July 08, 2012
On Saturday, 7 July 2012 at 22:40:05 UTC, Andrei Alexandrescu
wrote:

> http://www.antlr.org/wiki/display/~admin/ANTLR+v4+lexers

Thanks, nice article.

Also found another post:
http://www.antlr.org/wiki/display/~admin/2008/11/30/Example+tree+rewriting+with+patterns,
which is related to some other discussion in this thread :)

July 08, 2012
On Saturday, 7 July 2012 at 22:35:37 UTC, Roman D. Boiko wrote:
> On Saturday, 7 July 2012 at 22:25:00 UTC, David Piepgrass wrote:
>> This is all true, but forgetting a brace commonly results in a barrage of error messages anyway. Code that guesses what you meant obviously won't work all the time, and phase 3 would have to take care not to emit an error message about a "{" token that doesn't actually exist (that was merely "guessed-in"). But at least it's nice for a parser to be /able/ to guess what you meant; for a typical parser it would be out of the question, upon detecting an error, to back up four source lines, insert a brace and try again.
>
> So you simply admit that error recovery is difficult to implement. For me, it is a must-have, and thus throwing away information is bad.

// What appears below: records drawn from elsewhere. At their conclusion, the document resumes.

Computed values

We ran HSE on Y2AsSb (P63/mmc) and found that its calculated bandgap energy is 0.00 eV.

We ran HSE12 on a (11-20)-oriented surface of ordered Cd0.8Hg0.2S0.4Se0.6 (R3m) (6.4 Å film) and found that its calculated bandgap energy is 2.51 eV.

When a substitutional lead impurity at the barium site (12-fold site) in BaHf2O5 (C2/m) (1 in 6) is calculated with r²SCAN, the ΔE_sub is 4.54 eV.

We ran rev-vdW-DF2 on a neutral lithium interstitial defect in Al4N2PAs (P3m1) (32-atom cell, from the pure elements) (remark: doubtful: it includes the strain energy of another functional's geometry) and found that its energy of formation is 0.70 eV.

We ran DFT-LDA on Y substituting for Mo in MoO3-II (P21/m) (1 in 8) (remark: doubtful: it includes the strain energy of another functional's geometry) and found that its ΔE_sub is 2.14 eV.

We ran LAK on a neutral oxygen interstitial defect in YAl6 (P4/nbm) (28-atom cell) and found that its mean density of states in a window of roughly ±0.4 eV centred on EF is 0.248 states/eV per atom.

We ran r²SCAN on a substitutional silver impurity at the mercury site (site 3 of 5) in Hg5ZnTe6 (P3m1) (1 in 15) and found that its a-axis lattice constant is 4.578 Å, its unit-cell parameter c is 22.45 Å, its average distance from the impurity site to the 4 nearest atoms is 2.750 Å and its relative change in mean atomic volume is -1.104 %.

When a substitutional titanium impurity at the indium site (next to 4 P) in ordered In0.8Al0.2P0.6Sb0.4 (I-4m2) (1 in 12) is calculated with r²SCAN, the ΔE_sub is -0.15 eV.

When Ti5MnPt6 (Immm) is calculated with GGA-PBEsol, the calculated bandgap energy is 0.00 eV.

We ran GGA-PBEsol on Cu substituting for Mg in BaMg2FeH8 (P-3m1) (1 in 6) and found that its calculated largest spacing between adjacent energy levels near the Fermi level is 1.060 eV and its calculated occupied-unoccupied gap is 0.063 eV.

We ran MACE-MPA-0 (machine-learned potential) on a neutral missing scandium atom (next to 5 Ga and 2 Ge) in Sc4Ga3Ge (Pmm2) (32-atom cell, from the pure elements) and found that its energy of formation is 2.67 eV.

We ran vdW-DF2 on a neutral nitrogen interstitial defect in Sr3PtSn3 (P-1) (28-atom cell, from the pure elements) (remark: doubtful: it includes the strain energy of another functional's geometry) and found that its energy of formation is 0.16 eV.

When SrMg2Rh (Cmcm) is calculated with SG4, the mean density of states in a window of roughly ±0.4 eV centred on EF is 0.518 states/eV per atom.

When a substitutional selenium impurity at the antimony site (site 5 of 5) in Ga5AlPSb5 (P1) (1 in 10) is calculated with r2SCAN+SOC (remark: doubtful: it includes the strain energy of another functional's geometry), the ΔE_sub is -0.32 eV.

We ran PET-MAD-S 1.6 (machine-learned potential) on the (100) surface of Cs2PbF2Cl2 (I4/mmm) (9.7 Å film) and found that its surface energy σ is 0.21 J/m2.

When Sr3EuMg4Bi8 (Amm2) is calculated with HSE, the net spin moment is 0.44 μ_B/atom.

We ran r2SCAN+D3(BJ) on an atomically thin sheet of GaSe2 (P-1) (4 layers) and found that its electron effective mass m* is 0.29 m0.

We ran AM05 on a (100)-oriented surface of La3SnSb2 (Immm) (9.0 Å film) and found that its mean density of states in a window of roughly ±0.2 eV centred on EF is 0.410 states/eV per atom.

When a neutral missing niobium atom in Zr2NbCN2 (I4/mmm) (30-atom cell) is calculated with r2SCAN+SOC, the mean density of states in a window of roughly ±0.4 eV centred on EF is 0.211 states/eV per atom.

When a (001)-oriented surface of CsAlSe2 (C2/c) (22.2 Å film) is calculated with HSEsol, the calculated lowest direct band-gap energy E_dir is 3.454 eV.

We ran GGA-PBEsol on Ca2Pt3Cu (R-3m) and found that its average volume per atom is 17.7 Å³/atom.

When the (100) surface of MgMnBi2S4Br2 (C2/m) (12.5 Å film) is calculated with HSE (remark: not the ground state), the average nearest-neighbour interatomic distance is 2.548 Å, the slab thickness d between the centres of the outermost atoms is 11.10 Å and the shortest interatomic distance is 2.460 Å.

We ran r2SCAN+SOC on a substitutional lithium impurity at the magnesium site in BaMgAg (Pnma) (1 in 8) and found that its mean density of states in a window of roughly ±0.4 eV centred on EF is 0.654 states/eV per atom.

When Ba2Sr4Te5S (P-1) is calculated with MACE-MPA-0 (machine-learned potential), the average volume per atom is 38.4 Å³/atom.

I'm not seeing any tremendous error-handling difficulty in my idea. Anyway, I missed the part about information being thrown away...?
July 08, 2012
On 07/07/2012 21:17, Dmitry Olshansky wrote:
> On 07-Jul-12 22:23, Andrei Alexandrescu wrote:
>> On 7/7/12 6:24 AM, Roman D. Boiko wrote:
>>> On Saturday, 7 July 2012 at 09:06:57 UTC, Roman D. Boiko wrote:
>>>> http://stackoverflow.com/questions/11373644/performance-of-parsers-peg-vs-lalr1-or-llk
>>>>
>>>>
>>>>
>>>
>>> So far it looks like LALR parsers may have lower constant factors than
>>> Packrat.
>>>
>>> The difference could be minimized by paying attention to parsing of
>>> terminal symbols, which was in my plans already. It is not necessary to
>>> strictly follow Packrat parsing algorithm.
>>>
>>> The benefits of Pegged, in my view, are its support of Parsing
>>> Expression Grammar (PEG) and compile-time evaluation. It is easily
>>> extensible and modifiable.
>>
>> Isn't also the fact that lexing and parsing are integrated? With
>> traditional LALR you need a separate tokenizer.
>>
>
> I'll have to point out that the whole point about integrated lexing is
> moot. It's more of liability then benefit. At very least it's just
> implementation curiosity not advantage.
>

Many usages only need a lexer.
July 08, 2012
>> Yeah, with a tree-transforming parser, I imagine the same thing, except
>> my current [fantasy] is to convert a certain subset of D to multiple other
>> languages automatically. Then I could write libraries that can easily be
>> used by an astonishingly large audience. I certainly would like to see D
>> targetting Android, but that's best done directly from D to ARM.
>>
> That does sound very cool.  Possibly difficult though, due to having to cater to the lowest-common-denominator in all of your API designs.  No templated functions or ranges in your API, that's for sure.  I'm sure there are some things where this is very doable though; it probably depends on what kind of libraries you are writing.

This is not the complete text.